Background
Charles Henry was born on 6 November in 1851 in Sterling, Connecticut, United States. He was the son of a farmer.
Charles Henry was born on 6 November in 1851 in Sterling, Connecticut, United States. He was the son of a farmer.
His newspaper career included service on The Springfield Republican (1872-1875), The Providence Star (1875-1876), and The Providence Journal (1877-1879). While with the Journal he established a reputation by his articles on regional history. Two of these, later published in pamphlet form, was History of Steam Navigation between New York and Providence (1877) and Newport: The City by the Sea (1880). In 1879 he covered the Colorado silver mining boom as a special correspondent for The Providence Journal, writing a series of graphic articles entitled "The Leadville Letters," reprinted in Charles H. Dow and the Dow Theory (1960), by George W. Bishop, Jr.
Dow moved to New York City in 1880, where he became a reporter for the Kiernan News Agency, a financial news service. In November 1882, with Edward D. Jones, he founded Dow Jones & Company. The firm delivered news items by messenger to the financial institutions of Wall Street, and in 1889 began publication of The Wall Street Journal, of which Dow was editor until his death.

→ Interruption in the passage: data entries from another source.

DFT results

r2SCAN+rVV10 predicts that an F atom (bonded to 2 Al of the surface) of reacted PF5 (split into F4HOP (with OH from the slab, with no bond to the surface) and F (on Al)) on hydroxylated alpha-phase Al$_{2}$O$_{3}$ (0001) with 15.3 × 10¹⁴ bridging OH groups per cm² (adsorbed at an areal density of 0.73/nm²) (remark: other products may be lower) has a minimum adsorbate–substrate bond length d(F–Al) of 1.79 Å, a distance from F to the farthest surface Al atom bonded to it of 1.91 Å and a height above the topmost non-hydrogen atom of the adsorbate-free surface of -0.1 Å.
Computed values

* Al₃ZnSc₂ (space group P6₃/mmc, hexagonal): DFT-PBEsol density of states within about 0.4 eV of the Fermi level 0.691 states/eV per atom
* Zr3GeN (space group Cmcm), C substituting for N, 1 in 6: DFT-r2SCAN density of states within about 0.4 eV of the Fermi level 0.449 states/eV per atom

DFT results

compound, symmetry, case, method, electron effective mass [m_0]
ordered AlSb0.75As0.25, P-43m, -, LAK, 0.19
molybdite (MoO3), -, "nanosheet, layer count 2", PBEsol, 0.59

Calculated properties

## TiFe3 (Cmcm)
DFT (r2SCAN) results
mean Bader effective charge QB of Ti: 1.22 e
mean Bader effective charge QB of Fe: -0.41 e

## BaCrCoP2 (I-4m2)
DFT (r2SCAN) results
mean Bader effective charge QB of Ba: 1.33 e
mean Bader effective charge QB of Cr: 0.91 e
mean Bader effective charge QB of Co: 0.18 e
mean Bader effective charge QB of P: -1.21 e

## C8H19AlCl2N2 (P21)
r²SCAN+rVV10 results
mean Bader effective charge QB of N: -1.39 e
mean Bader effective charge QB of H: 0.03 e
mean Bader effective charge QB of Al: 2.47 e
mean Bader effective charge QB of C: 0.19 e
mean Bader effective charge QB of Cl: -0.84 e

## ZrTiSn (I4/mmm)
DFT (r2SCAN) results
mean Bader effective charge QB of Zr: 1.22 e
mean Bader effective charge QB of Ti: 0.72 e
mean Bader effective charge QB of Sn: -1.94 e

## tetragonal PbVO3
r²SCAN+U results
mean Bader effective charge QB of Pb: 1.41 e
mean Bader effective charge QB of V: 2.13 e
mean Bader effective charge QB of O: -1.18 e

## SrCuNpSe4 (P21/m)
DFT (r2SCAN) results
mean Bader effective charge QB of Sr: 1.53 e
mean Bader effective charge QB of Cu: 0.36 e
mean Bader effective charge QB of Np: 1.84 e
mean Bader effective charge QB of Se: -0.93 e

## monoclinic Rb2Pb3Br8 (C2/m)
r²SCAN+rVV10 results
mean Bader effective charge QB of Rb: 0.86 e
mean Bader effective charge QB of Pb: 1.20 e
mean Bader effective charge QB of Br: -0.67 e

## orthorhombic FePd3Pt2 (Cmmm)
DFT (r2SCAN) results
mean Bader effective charge QB of Fe: 0.96 e
mean Bader effective charge QB of Pd: -0.07 e
mean Bader effective charge QB of Pt: -0.37 e

## trigonal TlGd(SeO4)2 (P-3m1)
DFT (r2SCAN) results
mean Bader effective charge QB of Tl: 0.87 e
mean Bader effective charge QB of Gd: 2.32 e
mean Bader effective charge QB of Se: 3.04 e
mean Bader effective charge QB of O: -1.16 e

## monoclinic Cs3Al2As3 (P2_1/m)
r²SCAN+rVV10 results
mean Bader effective charge QB of Cs: 0.72 e
mean Bader effective charge QB of Al: 1.99 e
mean Bader effective charge QB of As: -2.04 e

## Cu12ZnGe3 (P4/mmm)
DFT (r2SCAN) results
mean Bader effective charge QB of Cu: 0.01 e
mean Bader effective charge QB of Zn: 0.24 e
mean Bader effective charge QB of Ge: -0.11 e

## Cs2TiOF4 (Cmcm)
DFT (r2SCAN) results
mean Bader effective charge QB of Cs: 0.92 e
mean Bader effective charge QB of Ti: 2.32 e
mean Bader effective charge QB of O: -1.06 e
mean Bader effective charge QB of F: -0.78 e

## tetragonal Ac2BiHO (I-4m2)
DFT (r2SCAN) results
mean Bader effective charge QB of Ac: 1.93 e
mean Bader effective charge QB of Bi: -1.67 e
mean Bader effective charge QB of O: -1.47 e
mean Bader effective charge QB of H: -0.72 e

## monoclinic BaAg3Bi2 (C2/m)
r²SCAN+rVV10 results
mean Bader effective charge QB of Ba: 1.28 e
mean Bader effective charge QB of Ag: -0.09 e
mean Bader effective charge QB of Bi: -0.50 e

## triclinic SeF (P1)
r²SCAN+rVV10 results
mean Bader effective charge QB of Se: 0.67 e
mean Bader effective charge QB of F: -0.67 e

## monoclinic KH3P2O6 (P2_1/c)
DFT (r2SCAN) results
mean Bader effective charge QB of K: 0.91 e
mean Bader effective charge QB of H: 0.67 e
mean Bader effective charge QB of P: 3.05 e
mean Bader effective charge QB of O: -1.50 e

Crystal	Space group	Theory	Remark	Result
Cs3MgSn2Cl9	P-3m1	r²SCAN+rVV10	-	hole effective mass m_h* in the (001) plane 2.2 m0; c-axis hole effective mass 0.56 m0
Y3Cu4Zn4	Immm	r2SCAN	-	average volume of yttrium atoms by Bader partitioning 16.0 Å³; average volume of copper atoms by Bader partitioning 19.2 Å³; average volume of zinc atoms by Bader partitioning 17.4 Å³
BaHfSe2S	P4/mmm	r²SCAN+rVV10	-	dE_g/dP -25.5 meV/GPa; theoretical hydrostatic deformation potential of the gap (dE_g/dlnV) 1.88 eV; theoretical dE_g^dir/d ln V 2.58 eV; bulk modulus of elasticity 73.9 GPa
Cu2Ag3Au3	Immm	r2SCAN	-	spectral reflectance R(λ) at 450 nm 53 %; spectral reflectance R(λ) at 550 nm 70 %; spectral reflectance R(λ) at 633 nm 86 %; spectral reflectance R(λ) at 650 nm 89 %
apatite-type Ba5V3O12Cl	-	r²SCAN shifted to the HSE06 gap	-	E_onset (direct absorption, α = 1/μm) 5.69 eV; theoretical optical absorption onset relative to E_g 0.07 eV; E_onset (direct absorption, α = 10/μm) 5.77 eV; 589 nm absorption coefficient due to k-conserving transitions 0.00 per μm; limiting efficiency of a 0.5-micrometre-thick solar cell based on the direct absorption spectrum 0.0 %
HoIr3B2	P6/mmm	r2SCAN	-	total DOS at the Fermi energy calculated with SOC 0.31 per eV per atom
CaBi15Ti12O48	P1	HSE06	-	bandgap calculated with spin–orbit coupling (SOC) 0.89 eV
C12H15ClO3	P21	r²SCAN+rVV10	-	average volume of carbon atoms by Bader partitioning 7.4 Å³; average volume of hydrogen atoms by Bader partitioning 6.0 Å³; average volume of oxygen atoms by Bader partitioning 17.1 Å³; average volume of chlorine atoms by Bader partitioning 29.3 Å³
Mo2Co3Ir3	Pm	r2SCAN	-	average QTAIM charge of Mo 1.00 e; average QTAIM charge of Co 0.11 e; average QTAIM charge of Ir -0.78 e
Ce2PmSm3N6	C2/m	r2SCAN	-	volume 16.2 Å³/atom
Y5Si2Te2	Cmce	r²SCAN+rVV10	-	total DOS at the Fermi energy calculated with SOC 0.61 per eV per atom
CaAgSb	P6_3mc	HSE06	-	theoretical smallest valence-to-conduction band separation at the same k-point 1.14 eV; bandgap calculated with spin–orbit coupling (SOC) 0.35 eV; theoretical spin-orbit-corrected direct band-gap energy 0.93 eV
HfPt9Zn2	P4/mmm	r2SCAN	-	average volume of hafnium atoms by Bader partitioning 11.1 Å³; average volume of platinum atoms by Bader partitioning 16.8 Å³; average volume of zinc atoms by Bader partitioning 9.9 Å³
LaB	Cmcm	r²SCAN+rVV10	metallic, and in good metals electrons carry most of the heat	Pugh's ratio B/G 2.56; speed of sound (longitudinal) 3.70 km s⁻¹; shear wave velocity 1.87 km s⁻¹; Debye sound velocity v_D 2.10 km s⁻¹; Debye temperature 223 K; minimum lattice thermal conductivity κ_min 0.53 W m-1 K-1
Y2NiIr3P4	P-4m2	r2SCAN	-	unscreened free-carrier plasma energy ħω_p 3.90 eV; lowest bare plasma energy over all polarisations 2.77 eV; lowest bulk plasmon energy 20.18 eV; solar absorptance α_s (opaque) 48 %; light transmittance τ_v of a 10 nm layer 38 %; width of the hyperbolic frequency range 0.00 eV
KVAsI6	P312	r²SCAN+U+rVV10 shifted to the HSE06 gap	-	theoretical optical absorption onset relative to E_g 0.10 eV; E_onset (direct absorption, α = 10/μm) 2.80 eV; 589 nm absorption coefficient due to k-conserving transitions 0.00 per μm; limiting efficiency of a 0.5-micrometre-thick solar cell based on the direct absorption spectrum 9.7 %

From 1885 to 1891 Dow was a member of the New York Stock Exchange and a partner in a brokerage house. He is generally given credit for compiling the first average of stock prices, in 1884. This average, and others he devised developed into the well-known Dow-Jones stock averages. His main contributions to the financial study were his classification of the movements of common-stock prices and his work on the business cycle. Dow died on Dec. 4, 1902, in Brooklyn, N.Y.